Gives equal weight to each class and therefore offsets the 0.46% prevalence skew that inflates raw accuracy.

• Precision

Represents alert quality: the proportion of fired alerts that are genuinely malicious, and thus a proxy for analyst workload.

• Recall

Captures coverage: the fraction of all malicious windows the model catches.

• F1-Score

Harmonic mean of Precision and Recall at the chosen operating threshold; provides a single threshold-specific trade-off between missed attacks and false alarms.

• ROC-AUC

Area under the Receiver-Operating Characteristic curve. Summarizes discrimination across every threshold but can appear deceptively high when true negatives dominate.

• PR-AUC

Area under the Precision-Recall curve. Favored for rare-event detection because it ignores the abundance of true negatives and directly measures the model’s ability to keep both precision and recall high.

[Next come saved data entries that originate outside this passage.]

Relaxed structures: Na2IrF6

One point defect at a time was put into Na2IrF6: F vacancy; Na vacancy; Ir interstitial. The perfect cell has 27 atoms. Its lattice was held, and the atoms relaxed.

Na2IrF6 (P-31m), spin-polarized, relaxed in r2SCAN+D3(BJ)-ATM:
{"group": "P-31m", "cell": {"a": 5.42, "c": 4.619}, "sites": [["F", "6k", 0, 0.2966, 0.2621], ["Ir", "1b", 0, 0, 0.5], ["Na", "2c", "1/3", "2/3", 0]]}

A neutral F vacancy in Na2IrF6 (P-31m), 27-atom cell, spin-polarized, relaxed in r2SCAN:
26
Lattice="5.4422 0 4.6312 -2.7211 4.7131 4.6312 -2.7211 -4.7131 4.6312" pbc="T T T"
Ir -0.041 0 2.344
F 0.989 -1.391 3.276
F 0.989 1.391 3.276
F -1.706 0 3.375
F 3.8 0 3.463
F -1.922 -3.382 3.58
F -1.922 3.382 3.58
Na 2.737 -1.59 4.694
Na 2.737 1.59 4.694
F -0.754 -1.392 5.754
F 1.623 0 5.823
F -0.754 1.392 5.754
Ir 0.008 0 6.904
F -1.638 0 7.967
F 0.774 -1.379 8.051
F 0.774 1.379 8.051
Na -2.609 -1.685 9.061
Na -2.609 1.685 9.061
Na 2.681 -1.577 9.309
Na 2.681 1.577 9.309
F -0.865 -1.352 10.499
F -0.865 1.352 10.499
F 1.814 -3.254 10.592
F 1.583 0 10.555
F 1.814 3.254 10.592
Ir -0.027 0 11.649

A neutral F vacancy in Na2IrF6 (P-31m), 27-atom cell, spin-polarized, relaxed in PBEsol:
26
Lattice="5.4941 0 4.6227 -2.747 4.758 4.6227 -2.747 -4.758 4.6227" pbc="T T T"
Ir -0.056 0 2.379
F 1.014 -1.378 3.246
F 1.014 1.378 3.246
F -1.756 0 3.279
F 3.85 0 3.477
F -1.947 -3.426 3.585
F -1.947 3.426 3.585
Na 2.775 -1.605 4.71
Na 2.775 1.605 4.71
F -0.759 -1.39 5.717
F -0.759 1.39 5.717
F 1.624 0 5.8
F 4.579 -1.462 6.007
F 4.579 1.462 6.007
Ir 0.003 0 6.876
F -1.645 0 7.936
F 0.768 -1.381 8.024
F 0.768 1.381 8.024
Na -2.622 -1.701 9.022
Na -2.622 1.701 9.022
Na 2.696 -1.599 9.298
Na 2.696 1.599 9.298
F -0.861 -1.351 10.491
F 1.59 0 10.547
F -0.861 1.351 10.491
Ir -0.026 0 11.64

A neutral F vacancy in Na2IrF6 (P-31m), 27-atom cell, spin-polarized, relaxed in r2SCAN+D3(BJ)-ATM:
26
Lattice="5.4195 0 4.6186 -2.7098 4.6935 4.6186 -2.7098 -4.6935 4.6186" pbc="T T T"
Ir -0.033 0 2.338
F 0.999 -1.393 3.265
F 0.999 1.393 3.265
F -1.704 0 3.361
F 3.777 0 3.457
F -1.915 -3.364 3.569
F -1.915 3.364 3.569
Na 2.728 -1.586 4.687
Na 2.728 1.586 4.687
F -0.753 -1.39 5.736
F -0.753 1.39 5.736
F 1.621 0 5.809
Ir 0.007 0 6.885
F -1.638 0 7.944
F 0.773 -1.378 8.031
F 0.773 1.378 8.031
Na -2.602 -1.679 9.037
Na -2.602 1.679 9.037
Na 2.671 -1.568 9.282
Na 2.671 1.568 9.282
F -0.872 -1.351 10.47
F 1.575 0 10.524
F -0.872 1.351 10.47
F 1.81 -3.23 10.564
F 1.81 3.23 10.564
Ir -0.032 0 11.617

A neutral Na vacancy in Na2IrF6 (P-31m), 27-atom cell, spin-polarized, relaxed in r2SCAN:
{"group": "R32", "cell": {"a": 9.426, "c": 13.894}, "sites": [["F", "18f", 0.0779, 0.8354, 0.4126], ["F", "18f", 0.0823, 0.5439, 0.4072], ["F", "18f", 0.0926, 0.8758, 0.0827], ["Ir", "9d", 0, 0.6869, 0], ["Na", "6c", 0, 0, 0.1901], ["Na", "9e", 0, 0.3048, 0.5]]}

A neutral Na vacancy in Na2IrF6 (P-31m), 27-atom cell, spin-polarized, relaxed in PBEsol:
{"group": "R32", "cell": {"a": 9.516, "c": 13.868}, "sites": [["F", "18f", 0.0779, 0.836, 0.4123], ["F", "18f", 0.0809, 0.547, 0.4074], ["F", "18f", 0.0927, 0.8745, 0.0824], ["Ir", "9d", 0, 0.6861, 0], ["Na", "6c", 0, 0, 0.1887], ["Na", "9e", 0, 0.3017, 0.5]]}

A neutral Na vacancy in Na2IrF6 (P-31m), 27-atom cell, spin-polarized, relaxed in r2SCAN+D3(BJ)-ATM:
{"group": "R32", "cell": {"a": 9.387, "c": 13.856}, "sites": [["F", "18f", 0.0774, 0.8359, 0.4126], ["F", "18f", 0.0821, 0.543, 0.4074], ["F", "18f", 0.0932, 0.8771, 0.0827], ["Ir", "9d", 0, 0.6874, 0], ["Na", "6c", 0, 0, 0.1905], ["Na", "9e", 0, 0.3041, 0.5]]}

A neutral Ir interstitial in Na2IrF6 (P-31m), 27-atom cell, spin-polarized, relaxed in r2SCAN:
{"group": "R32", "cell": {"a": 9.426, "c": 13.894}, "sites": [["F", "18f", 0.0942, 0.527, 0.4204], ["F", "18f", 0.102, 0.2156, 0.0714], ["F", "18f", 0.1021, 0.2237, 0.407], ["Ir", "3a", 0, 0, 0], ["Ir", "9d", 0, 0.3343, 0], ["Na", "3b", 0, 0, 0.5], ["Na", "6c", 0, 0, 0.3011], ["Na", "9e", 0, 0.662, 0.5]]}

A neutral Ir interstitial in Na2IrF6 (P-31m), 27-atom cell, spin-polarized, relaxed in PBEsol:
{"group": "R32", "cell": {"a": 9.516, "c": 13.868}, "sites": [["F", "18f", 0.092, 0.5263, 0.9191], ["F", "18f", 0.0992, 0.2251, 0.9061], ["F", "18f", 0.1003, 0.2142, 0.5704], ["Ir", "3b", 0, 0, 0.5], ["Ir", "9e", 0, 0.3319, 0.5], ["Na", "3a", 0, 0, 0], ["Na", "6c", 0, 0, 0.2023], ["Na", "9d", 0, 0.662, 0]]}

A neutral Ir interstitial in Na2IrF6 (P-31m), 27-atom cell, spin-polarized, relaxed in r2SCAN+D3(BJ)-ATM:
{"group": "R32", "cell": {"a": 9.387, "c": 13.856}, "sites": [["F", "18f", 0.0949, 0.5268, 0.4212], ["F", "18f", 0.1026, 0.2163, 0.0716], ["F", "18f", 0.1034, 0.2236, 0.4071], ["Ir", "3a", 0, 0, 0], ["Ir", "9d", 0, 0.3351, 0], ["Na", "3b", 0, 0, 0.5], ["Na", "6c", 0, 0, 0.3016], ["Na", "9e", 0, 0.6619, 0.5]]}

Comprehensive model interpretability was facilitated through additional analytical visualizations and metrics. Confusion matrices provided explicit breakdowns of true positives, true negatives, false positives, and false negatives, clarifying detection trade-offs. ROC curves, Precision-Recall curves, and distributions of predicted probabilities were analyzed across all models to aid performance interpretation.

Model Training, Parameter Standardization, and Threshold Tuning

To ensure fairness and validity in comparative analysis, hyperparameters and training conditions were meticulously standardized across all models and datasets. All tree-based models such as Random Forest with SMOTE, Balanced Random Forest, and Light GBM used exactly 200 estimators, unrestricted maximum depth, and standardized node-splitting parameters. A consistent random seed of 42 was applied across all models to ensure reproducibility. Class imbalance was systematically addressed through multiple standardized approaches: balanced class weights for linear models, SMOTE with 0.5 sampling strategy for Random Forest, calculated positive weight ratios for gradient boosting models, and built-in balanced sampling for ensemble methods. Feature preprocessing was uniformly applied across both EDR and XDR datasets, with infinite values replaced by missing values, missing values imputed using training set medians, and Standard Scaler normalization fitted on training data and applied to test data. Crucially, no hyperparameter tuning or cross-validation was performed, preventing methodological bias that could favor one dataset over another. This direct train-to-test evaluation ensures that performance differences reflect genuine dataset characteristics rather than optimization advantages.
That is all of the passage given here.